What the King saw: How methane action can slow warming in our lifetimes
It was unusually hot at St James’s Palace. Across Europe, temperatures were breaking records.
The heat was not the point of the gathering, but it made the point.
On June 24, His Majesty The King attended a UK government-led reception bringing together leaders from government, science, philanthropy and business to accelerate action on super pollutants.
Methane has already caused nearly a third of current warming. Because it remains in the atmosphere for far less time than carbon dioxide, cutting methane can slow the rate of warming within our lifetimes.
We have the tools to do it. What we need is implementation.

At the reception, Clean Air Task Force showed The King footage gathered during years of field work across Europe and around the world. Optical gas imaging cameras reveal methane escaping from tanks, valves and wells — pollution that is otherwise invisible.
As we demonstrated to the King, some fixes are remarkably simple. In Ecuador, a worker stopped an emission by closing a valve on a tank. Others take on far more importance, in Romania, CATF documented a leak near a playground, contributing to the operator’s decision to shut down the well.
Seeing methane changes the conversation. It turns an abstract emissions figure into a specific problem, at a specific facility, with someone responsible for fixing it.
The scale of the waste is difficult to defend.
Every year, 200 billion cubic meters of fossil gas are wasted through methane leaks and flaring across the global fossil fuel system — roughly twice Qatar’s annual liquefied natural gas exports
Meanwhile, about 300 billion cubic metres of new annual LNG export capacity is expected to come online by 2030.
The comparison is blunt: The industry plans to add more new supply than it currently wastes.
Before investing in ever more production and infrastructure, producers should stop losing gas that has already been extracted. And as new LNG supply chains begin operating, strong methane standards must ensure they do not lock in another generation of avoidable pollution.
This is where policy matters.
The EU Methane Regulation requires fossil fuel companies to measure, report and reduce emissions.

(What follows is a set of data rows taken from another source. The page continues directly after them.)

DFT results

| formula | symmetry | system | method | remark | result |
|---|---|---|---|---|---|
| Zr4PtGa | I422, no. 97 | tantalum on the zirconium site, 1-in-16 replacement | r²SCAN+SOC | - | density of states N(E) averaged over approximately EF ± 0.4 eV 0.972 states/eV per atom |
| Ba3Ta2O7 | I4/mmm | neutral Ta vacancy, 24-atom cell | DFT (LDA) | - | density of states N(E) averaged over approximately EF ± 0.4 eV 0.364 states/eV per atom |
| Ta5WMo6 | Immm | - | AM05+U | - | density of states N(E) averaged over approximately EF ± 0.4 eV 0.638 states/eV per atom |
| La2PtSe | P63/mmc | neutral Se vacancy, 32-atom cell | mTASK | - | density of states N(E) averaged over approximately EF ± 0.4 eV 0.593 states/eV per atom |
| Pd2P | Fm-3m, no. 225 | copper on the palladium site, 1-in-16 replacement | HISS | - | density of states N(E) averaged over approximately EF ± 0.4 eV 0.448 states/eV per atom |
| Y2ScAs2 | P4/mbm, no. 127 | - | HLE17 | - | density of states N(E) averaged over approximately EF ± 0.4 eV 0.841 states/eV per atom |
| RhPd3Te6 | R3, no. 146 | - | WC | - | density of states N(E) averaged over approximately EF ± 0.4 eV 0.547 states/eV per atom |
| Sr3HfV2O9 | P-3m1, no. 164 | neutral strontium-site vacancy (site 1 of 2), supercell of 30 atoms | DFT-PBEsol | - | density of states N(E) averaged over approximately EF ± 0.4 eV 0.239 states/eV per atom; spin polarisation in the vicinity of the Fermi level 32.52 %; total spin magnetic moment of the cell 1.623 Bohr magnetons; largest single-site spin moment (m_max) 0.393 Bohr magnetons |
| Y4PtAl3 | Pmm2, no. 25 | copper on the platinum site, 1-in-4 replacement | DFT-PBEsol | - | density of states N(E) averaged over approximately EF ± 0.4 eV 0.876 states/eV per atom |
| ZrWMo2S8 | P-6m2 | Se substituting for S (site 1 of 4), 1 in 24 | r²SCAN+SOC | doubtful: the cells may differ in a second way, such as a distortion that only some of them made, so their differences needn't come from the stated change | density of states N(E) averaged over approximately EF ± 0.4 eV 0.124 states/eV per atom |
| CaInB2O6 | R-3, no. 148 | gallium on the indium site, 1-in-4 replacement | r²SCAN+SOC | - | density of states N(E) averaged over approximately EF ± 0.4 eV 0.463 states/eV per atom |
| Ag3CuIn3 | P63/mmc, no. 194 | - | DFT-PBEsol | doubtful | density of states N(E) averaged over approximately EF ± 0.4 eV 0.325 states/eV per atom |
| TaNb4Cu4Si4 | I4/m | Zn substituting for Cu, 1 in 8 | DFT-PBEsol | - | density of states N(E) averaged over approximately EF ± 0.4 eV 0.321 states/eV per atom |
| W5MoIr5Cu | Pm, no. 6 | neutral iridium-on-tungsten antisite (site 3 of 5), supercell of 24 atoms | optB86b-vdW | - | density of states N(E) averaged over approximately EF ± 0.4 eV 0.626 states/eV per atom |
| Cr3Al | Pm-3n, no. 223 | lead on the aluminum site, 1-in-8 replacement | r²SCAN+rVV10 | - | density of states N(E) averaged over approximately EF ± 0.4 eV 0.687 states/eV per atom |
| SrPd3CuB | P6/mmm, no. 191 | - | BEEF-vdW | - | density of states N(E) averaged over approximately EF ± 0.4 eV 0.299 states/eV per atom |
| RuPtNi2Al4 | P4/mmm, no. 123 | gold on the nickel site (site 1 of 2), 1-in-8 replacement | DFT (LDA) | - | density of states N(E) averaged over approximately EF ± 0.4 eV 0.393 states/eV per atom |
| ZrTaIr6 | P4/mmm, no. 123 | neutral iridium-site vacancy (site 1 of 2), supercell of 32 atoms | DFT-PBEsol | - | density of states N(E) averaged over approximately EF ± 0.4 eV 0.644 states/eV per atom |
| yuanjiangite (AuSn) | - | - | DFT-PBEsol | - | density of states N(E) averaged over approximately EF ± 0.4 eV 0.337 states/eV per atom |
| ScHf2Rh4Zn | R-3m, no. 166 | - | DFT-HSE06 | - | density of states N(E) averaged over approximately EF ± 0.4 eV 0.418 states/eV per atom |
| Fe2AlGe | Fm-3m, no. 225 | - | r²SCAN+rVV10 | - | density of states N(E) averaged over approximately EF ± 0.4 eV 0.761 states/eV per atom; spin polarisation in the vicinity of the Fermi level -26.44 %; largest single-site spin moment (m_max) 0.160 Bohr magnetons |
| Ta4V4Pd | Cm | - | vdW-DF2 | - | density of states N(E) averaged over approximately EF ± 0.4 eV 1.058 states/eV per atom |
| Sc8Pt6SnGe | Fmm2, no. 42 | - | DFT-PBEsol | - | density of states N(E) averaged over approximately EF ± 0.4 eV 0.673 states/eV per atom; ΔE_mix vs. Pmm2 Sc4Pt3Ge and Pmm2 Sc4Pt3Sn 4.538 meV/atom |
| GeSi6C | Amm2, no. 38 | antimony on the germanium site, 1-in-4 replacement | DFT (LDA) | - | density of states N(E) averaged over approximately EF ± 0.4 eV 0.132 states/eV per atom |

Crucially, it also applies to imported fossil fuels. With full implementation, it could cut global oil and gas methane emissions as much as 30 per cent. But this isn’t just about pollution, all of that waste is also about energy security
By eliminating leaks and routine flaring globally, we could bring an additional 200 bcm of gas to the global market, roughly double Qatar’s annual exports.

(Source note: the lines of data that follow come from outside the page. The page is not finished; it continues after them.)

Task: estimate the r²SCAN result for TiWCo₉Cu (R3m) (+1.5% uniaxial strain along [1-100], other dimensions held) (remark: doubtful).
Answer: density of states within about 0.4 eV of the Fermi energy 0.819 states/eV per atom, spin polarization near the Fermi level -63.06 %, maximum spin magnetic moment on a single atom 1.664 Bohr magnetons, total energy per atom referenced to zero strain 2.697 meV per atom and longitudinal stress in uniaxial tension (+) or compression (−) 4.815 GPa

Task: estimate the OFR2 result for V4Pd5Pt3 (C2) (+3% biaxial strain in the (001) plane).
Answer: density of states within about 0.4 eV of the Fermi energy 0.833 states/eV per atom

Task: estimate the HSE06 result for ordered WPbS₂.₅Se₁.₅ (P3m1).
Answer: density of states within about 0.4 eV of the Fermi energy 0.249 states/eV per atom

Task: estimate the r²SCAN result for Hg₅Be₂Te₇ (R3̄m) (remark: doubtful).
Answer: density of states within about 0.4 eV of the Fermi energy 0.461 states/eV per atom

Q: What does AM05 give for Si₃GeSn₂ (P3m1) (-1% biaxial strain in the (0001) plane)?
A: The density of states within about 0.4 eV of the Fermi energy is 0.181 states/eV per atom.

Task: estimate the r²SCAN result for MnCo₇ (P4/mmm).
Answer: density of states within about 0.4 eV of the Fermi energy 0.844 states/eV per atom, spin polarization near the Fermi level -61.78 % and maximum spin magnetic moment on a single atom 3.648 Bohr magnetons

Q: What does r2SCAN+SOC give for Mg4Ir4Ga2SiGe (I4mm)?
A: The density of states within about 0.4 eV of the Fermi energy is 0.258 states/eV per atom.

Q: What does HSE06 give for Y5Ti3N8 (R-3m) (-0.8% uniaxial strain along [1-100])?
A: The density of states within about 0.4 eV of the Fermi energy is 0.219 states/eV per atom, the total energy per atom referenced to zero strain is 0.902 meV per atom and the longitudinal stress in uniaxial tension (+) or compression (−) is -2.938 GPa.

Task: estimate the r²SCAN result for iron chromium sulfide (FeCr₂S₄) (Fd3̄m) (+1% uniaxial strain along [001]).
Answer: density of states within about 0.4 eV of the Fermi energy 0.361 states/eV per atom, spin polarization near the Fermi level 96.30 % and maximum spin magnetic moment on a single atom 3.209 Bohr magnetons
In experiments on FeCr2S4 (Fd-3m), the ordered moment is 3.69 μB (for Fe, at 4 K, by neutron diffraction, on a powder).

Q: What does LDA give for Ag₈In₃Bi (R3m) (remark: doubtful: the k-mesh, or the interpolation on it, may be too coarse)?
A: The density of states within about 0.4 eV of the Fermi energy is 0.301 states/eV per atom.

Task: estimate the HSE06 result for Zr₂FeAl₃ (P6₃/mmc) (remark: not the ground state).
Answer: density of states within about 0.4 eV of the Fermi energy 0.533 states/eV per atom and spin polarization near the Fermi level -3.36 %

Task: estimate the r²SCAN result for B₅AlP₅As (P3m1) (-1.5% uniaxial strain along [11-20]).
Answer: density of states within about 0.4 eV of the Fermi energy 0.086 states/eV per atom, total energy per atom referenced to zero strain 2.986 meV per atom and longitudinal stress in uniaxial tension (+) or compression (−) -4.611 GPa

Task: estimate the r2SCAN+rVV10 result for ordered ZrPtTe₁.₅Se₂.₅ (Pm) (+1.6% uniaxial strain along [010], other dimensions held).
Answer: density of states within about 0.4 eV of the Fermi energy 0.186 states/eV per atom, total energy per atom referenced to zero strain 2.401 meV per atom and longitudinal stress in uniaxial tension (+) or compression (−) 1.909 GPa

Task: estimate the rVV10 result for ZrW₄Se₁₀ (P3̄m1) (on the lattice of ZrTi4Se10).
Answer: density of states within about 0.4 eV of the Fermi energy 0.532 states/eV per atom

Q: What does HISS give for Cr₂Au₅Si (Pbam) (remark: not the ground state)?
A: The density of states within about 0.4 eV of the Fermi energy is 0.264 states/eV per atom, the spin polarization near the Fermi level is 5.15 % and the maximum spin magnetic moment on a single atom is 3.986 Bohr magnetons.

Task: estimate the r2SCAN+rVV10 result for Ru4SiGe (Pmn21).
Answer: density of states within about 0.4 eV of the Fermi energy 0.774 states/eV per atom

Task: estimate the r2SCAN+rVV10 result for Mg₃Y₂Lu₂Co₂ (C2/m) (C2/m order with 75% unlike pairs).
Answer: density of states within about 0.4 eV of the Fermi energy 0.816 states/eV per atom

Task: estimate the r²SCAN result for Ti9Mn3CN2 (P-3m1).
Answer: density of states within about 0.4 eV of the Fermi energy 0.731 states/eV per atom, spin polarization near the Fermi level -29.71 % and maximum spin magnetic moment on a single atom 3.953 Bohr magnetons

Q: What does r²SCAN give for La5Sn2O12 (C2/m)?
A: The density of states within about 0.4 eV of the Fermi energy is 0.869 states/eV per atom.

Q: What does PBEsol give for CdVF₆ (Fm3̄m) (spins alternating (001) planes)?
A: The density of states within about 0.4 eV of the Fermi energy is 0.526 states/eV per atom, the maximum spin magnetic moment on a single atom is 0.825 Bohr magnetons and the energy relative to the ferromagnetically initialized configuration is 7.26 meV per V atom.

Task: estimate the HSE06 result for La₂Y₃PdPt (P1̄).
Answer: density of states within about 0.4 eV of the Fermi energy 0.914 states/eV per atom

Q: What does LDA give for Ti₄MoGeSi₂ (Cmmm)?
A: The density of states within about 0.4 eV of the Fermi energy is 0.746 states/eV per atom.

Q: What does TM give for Pt5Cu7 (Cm)?
A: The density of states within about 0.4 eV of the Fermi energy is 0.632 states/eV per atom.

Task: estimate the r²SCAN result for TiAu₄ (Pnma) (+1.5% biaxial strain in the (001) plane).
Answer: density of states within about 0.4 eV of the Fermi energy 0.432 states/eV per atom and mean in-plane normal stress in the tension-positive convention 3.589 GPa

Europe cannot regulate every facility in the world. But it can require producers selling into its market to meet credible standards.
Producing countries also need the capacity to act for themselves.
Two days before the Palace reception, CATF joined the UK government and the Climate and Clean Air Coalition at the House of Lords for an event hosted by Baroness Sheehan.


The purpose was straightforward: to show how targeted assistance can turn national methane commitments into rules that companies can follow.
The Fossil Fuel Regulatory Programme, launched in 2024 with UK government backing, helps low- and middle-income countries build those rules. Support includes emissions analysis, legal drafting, regulator training, monitoring systems and approaches to compliance and enforcement.
At the event, Egypt, Brazil, and Bosnia and Herzegovina were announced as new programme participants. They joined a growing group of governments seeking practical help to reduce methane from their energy sectors.
The programme aims to support up to 20 developing-country governments. Across a wider group of eligible national and subnational programmes, CATF estimates that effective implementation could prevent approximately 13.4 million tonnes of methane emissions each year by 2030.
The opportunity is clear. Governments are ready to stop wasting energy. The technology exists. The policy have all the right components. What is still missing in many countries is sustained finance to put them all this into practice.
The FFRP aims to help governments establish systems that can continue preventing pollution and cutting emissions for years.
Oil and gas offers some of the fastest reductions, but it is not the whole methane challenge. Agriculture and waste are also major sources and require their own practical policies, technologies and investment.
Across all three sectors, the principle is the same: Find the emissions, apply the solutions and fund implementation.
Methane is invisible. The opportunity is not.